◆ REQUIRED ACTION ◆
If a line in the data holds the string "structures", list it.

Top of DATA SUPPLIED

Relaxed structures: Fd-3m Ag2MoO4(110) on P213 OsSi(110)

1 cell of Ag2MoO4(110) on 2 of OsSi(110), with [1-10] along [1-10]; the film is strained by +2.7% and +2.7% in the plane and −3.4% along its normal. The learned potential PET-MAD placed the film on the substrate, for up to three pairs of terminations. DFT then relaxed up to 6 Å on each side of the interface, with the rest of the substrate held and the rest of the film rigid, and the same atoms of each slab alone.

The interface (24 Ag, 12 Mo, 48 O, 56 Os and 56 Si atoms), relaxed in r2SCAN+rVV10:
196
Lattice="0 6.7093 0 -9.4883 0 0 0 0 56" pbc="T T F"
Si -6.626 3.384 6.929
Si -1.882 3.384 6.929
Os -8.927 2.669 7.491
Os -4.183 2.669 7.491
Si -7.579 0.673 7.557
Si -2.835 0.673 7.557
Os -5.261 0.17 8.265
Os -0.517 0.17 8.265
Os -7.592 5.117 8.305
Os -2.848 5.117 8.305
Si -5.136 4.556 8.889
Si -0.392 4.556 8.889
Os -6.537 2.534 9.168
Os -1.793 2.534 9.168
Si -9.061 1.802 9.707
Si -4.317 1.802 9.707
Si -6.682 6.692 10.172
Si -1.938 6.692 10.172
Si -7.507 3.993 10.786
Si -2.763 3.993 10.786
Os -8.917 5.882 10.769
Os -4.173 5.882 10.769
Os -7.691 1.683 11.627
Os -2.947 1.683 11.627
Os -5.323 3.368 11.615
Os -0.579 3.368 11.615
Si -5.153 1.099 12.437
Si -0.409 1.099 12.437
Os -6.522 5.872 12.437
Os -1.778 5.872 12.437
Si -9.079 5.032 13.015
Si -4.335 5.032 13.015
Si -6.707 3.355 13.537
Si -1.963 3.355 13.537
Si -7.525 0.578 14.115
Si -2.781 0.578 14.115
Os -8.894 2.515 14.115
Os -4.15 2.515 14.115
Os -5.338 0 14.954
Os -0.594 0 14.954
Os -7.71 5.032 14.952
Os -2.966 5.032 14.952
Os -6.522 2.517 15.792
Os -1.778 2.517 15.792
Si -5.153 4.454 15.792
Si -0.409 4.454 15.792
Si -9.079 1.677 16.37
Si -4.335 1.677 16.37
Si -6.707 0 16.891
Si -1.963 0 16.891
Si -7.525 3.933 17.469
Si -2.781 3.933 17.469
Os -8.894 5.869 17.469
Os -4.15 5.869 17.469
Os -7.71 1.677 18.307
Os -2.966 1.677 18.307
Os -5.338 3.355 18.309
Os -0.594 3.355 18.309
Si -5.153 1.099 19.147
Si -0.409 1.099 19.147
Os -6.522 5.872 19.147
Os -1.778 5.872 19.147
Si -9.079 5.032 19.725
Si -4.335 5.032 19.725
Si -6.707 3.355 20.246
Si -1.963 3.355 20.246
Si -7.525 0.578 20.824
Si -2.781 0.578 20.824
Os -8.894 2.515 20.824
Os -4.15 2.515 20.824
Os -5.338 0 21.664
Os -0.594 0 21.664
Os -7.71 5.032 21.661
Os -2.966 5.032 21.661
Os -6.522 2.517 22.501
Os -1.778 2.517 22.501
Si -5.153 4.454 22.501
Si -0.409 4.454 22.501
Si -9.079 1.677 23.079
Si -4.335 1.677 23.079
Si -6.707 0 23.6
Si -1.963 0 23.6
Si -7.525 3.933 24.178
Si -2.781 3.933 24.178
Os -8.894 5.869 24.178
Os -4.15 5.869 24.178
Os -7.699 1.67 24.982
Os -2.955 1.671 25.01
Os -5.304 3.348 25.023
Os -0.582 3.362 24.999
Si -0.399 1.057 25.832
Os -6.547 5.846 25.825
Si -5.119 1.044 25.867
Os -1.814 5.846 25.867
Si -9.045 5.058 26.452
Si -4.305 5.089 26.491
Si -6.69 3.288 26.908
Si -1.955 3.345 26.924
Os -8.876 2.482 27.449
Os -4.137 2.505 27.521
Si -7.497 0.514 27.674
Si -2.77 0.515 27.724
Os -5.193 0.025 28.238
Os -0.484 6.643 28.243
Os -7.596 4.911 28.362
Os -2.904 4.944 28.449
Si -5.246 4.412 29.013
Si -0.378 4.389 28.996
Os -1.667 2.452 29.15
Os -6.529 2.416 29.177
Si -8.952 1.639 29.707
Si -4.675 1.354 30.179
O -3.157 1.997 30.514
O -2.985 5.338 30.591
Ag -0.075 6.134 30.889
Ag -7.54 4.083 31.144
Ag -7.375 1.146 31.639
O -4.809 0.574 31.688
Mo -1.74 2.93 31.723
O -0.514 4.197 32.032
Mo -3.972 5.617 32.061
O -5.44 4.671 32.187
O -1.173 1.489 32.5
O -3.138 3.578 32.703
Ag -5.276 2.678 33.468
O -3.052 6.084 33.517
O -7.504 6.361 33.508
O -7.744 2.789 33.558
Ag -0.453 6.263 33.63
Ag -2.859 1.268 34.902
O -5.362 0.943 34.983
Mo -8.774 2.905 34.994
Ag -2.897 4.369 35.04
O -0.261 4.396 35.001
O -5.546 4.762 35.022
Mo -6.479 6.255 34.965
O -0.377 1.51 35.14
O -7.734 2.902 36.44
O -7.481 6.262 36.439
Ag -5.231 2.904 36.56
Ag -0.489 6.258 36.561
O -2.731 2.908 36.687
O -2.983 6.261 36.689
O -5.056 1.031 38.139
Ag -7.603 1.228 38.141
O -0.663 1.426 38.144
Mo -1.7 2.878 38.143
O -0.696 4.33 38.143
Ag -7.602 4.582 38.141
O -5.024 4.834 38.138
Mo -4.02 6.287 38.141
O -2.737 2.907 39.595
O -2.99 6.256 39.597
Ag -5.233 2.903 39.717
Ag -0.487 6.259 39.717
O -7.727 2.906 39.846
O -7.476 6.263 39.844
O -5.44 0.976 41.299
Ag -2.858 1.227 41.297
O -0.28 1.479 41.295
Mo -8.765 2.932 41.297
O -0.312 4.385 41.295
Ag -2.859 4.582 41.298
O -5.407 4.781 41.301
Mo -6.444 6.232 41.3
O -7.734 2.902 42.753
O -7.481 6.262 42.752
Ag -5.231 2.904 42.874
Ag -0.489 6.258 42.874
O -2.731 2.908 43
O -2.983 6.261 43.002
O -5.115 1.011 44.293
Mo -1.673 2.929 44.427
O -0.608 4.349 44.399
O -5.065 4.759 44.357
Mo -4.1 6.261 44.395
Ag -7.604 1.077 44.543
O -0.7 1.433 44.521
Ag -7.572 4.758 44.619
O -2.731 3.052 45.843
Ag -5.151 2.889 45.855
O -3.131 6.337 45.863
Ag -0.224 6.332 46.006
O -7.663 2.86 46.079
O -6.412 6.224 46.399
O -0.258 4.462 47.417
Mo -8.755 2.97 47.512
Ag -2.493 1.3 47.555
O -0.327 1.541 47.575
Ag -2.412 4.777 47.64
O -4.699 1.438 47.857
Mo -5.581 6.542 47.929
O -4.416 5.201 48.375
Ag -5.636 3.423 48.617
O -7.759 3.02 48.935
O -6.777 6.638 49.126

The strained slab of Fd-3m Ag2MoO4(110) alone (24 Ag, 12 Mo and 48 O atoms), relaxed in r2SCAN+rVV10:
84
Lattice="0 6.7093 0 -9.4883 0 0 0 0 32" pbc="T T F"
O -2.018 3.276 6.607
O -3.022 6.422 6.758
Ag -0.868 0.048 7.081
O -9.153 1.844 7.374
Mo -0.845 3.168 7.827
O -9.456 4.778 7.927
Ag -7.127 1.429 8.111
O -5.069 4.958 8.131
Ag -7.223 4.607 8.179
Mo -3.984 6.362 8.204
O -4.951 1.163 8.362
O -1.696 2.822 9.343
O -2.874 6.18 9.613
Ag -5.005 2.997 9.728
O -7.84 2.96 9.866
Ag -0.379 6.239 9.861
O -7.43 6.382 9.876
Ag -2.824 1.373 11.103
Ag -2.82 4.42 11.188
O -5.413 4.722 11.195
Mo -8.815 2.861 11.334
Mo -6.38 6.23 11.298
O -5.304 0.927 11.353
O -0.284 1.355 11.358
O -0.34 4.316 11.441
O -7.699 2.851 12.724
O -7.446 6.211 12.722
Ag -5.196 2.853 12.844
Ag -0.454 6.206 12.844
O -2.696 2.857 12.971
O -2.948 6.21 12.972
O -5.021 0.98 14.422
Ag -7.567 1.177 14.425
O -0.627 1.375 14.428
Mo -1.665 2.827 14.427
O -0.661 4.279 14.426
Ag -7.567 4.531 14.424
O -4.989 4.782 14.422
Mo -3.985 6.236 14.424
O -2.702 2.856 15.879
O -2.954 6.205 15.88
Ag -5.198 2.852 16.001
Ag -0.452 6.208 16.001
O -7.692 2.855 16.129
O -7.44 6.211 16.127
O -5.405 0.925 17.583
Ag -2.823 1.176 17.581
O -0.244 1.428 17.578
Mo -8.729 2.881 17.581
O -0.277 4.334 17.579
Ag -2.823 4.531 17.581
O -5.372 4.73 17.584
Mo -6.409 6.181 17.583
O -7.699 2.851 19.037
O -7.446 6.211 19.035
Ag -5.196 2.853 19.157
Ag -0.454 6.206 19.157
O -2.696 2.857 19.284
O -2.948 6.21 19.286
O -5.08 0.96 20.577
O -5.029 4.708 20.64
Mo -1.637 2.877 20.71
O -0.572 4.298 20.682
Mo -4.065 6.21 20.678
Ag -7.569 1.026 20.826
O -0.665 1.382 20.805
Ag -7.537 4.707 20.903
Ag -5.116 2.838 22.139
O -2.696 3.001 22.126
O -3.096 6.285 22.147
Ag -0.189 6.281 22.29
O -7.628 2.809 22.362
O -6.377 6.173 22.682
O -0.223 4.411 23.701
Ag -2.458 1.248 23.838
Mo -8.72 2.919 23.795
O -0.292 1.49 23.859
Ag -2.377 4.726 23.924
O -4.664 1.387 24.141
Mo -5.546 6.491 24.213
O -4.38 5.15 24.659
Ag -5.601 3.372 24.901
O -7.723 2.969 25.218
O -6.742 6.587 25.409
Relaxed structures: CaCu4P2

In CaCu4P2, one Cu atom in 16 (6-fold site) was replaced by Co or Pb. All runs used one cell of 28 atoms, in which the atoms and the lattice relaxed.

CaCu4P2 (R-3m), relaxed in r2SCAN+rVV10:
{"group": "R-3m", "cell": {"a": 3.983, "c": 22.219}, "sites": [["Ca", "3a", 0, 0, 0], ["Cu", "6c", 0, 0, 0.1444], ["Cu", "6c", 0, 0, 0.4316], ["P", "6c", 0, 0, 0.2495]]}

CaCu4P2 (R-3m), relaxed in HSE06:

Bottom of DATA SUPPLIED

◆ RESULT FOR THIS TASK ◆
Relaxed structures: Fd-3m Ag2MoO4(110) on P213 OsSi(110)
Relaxed structures: CaCu4P2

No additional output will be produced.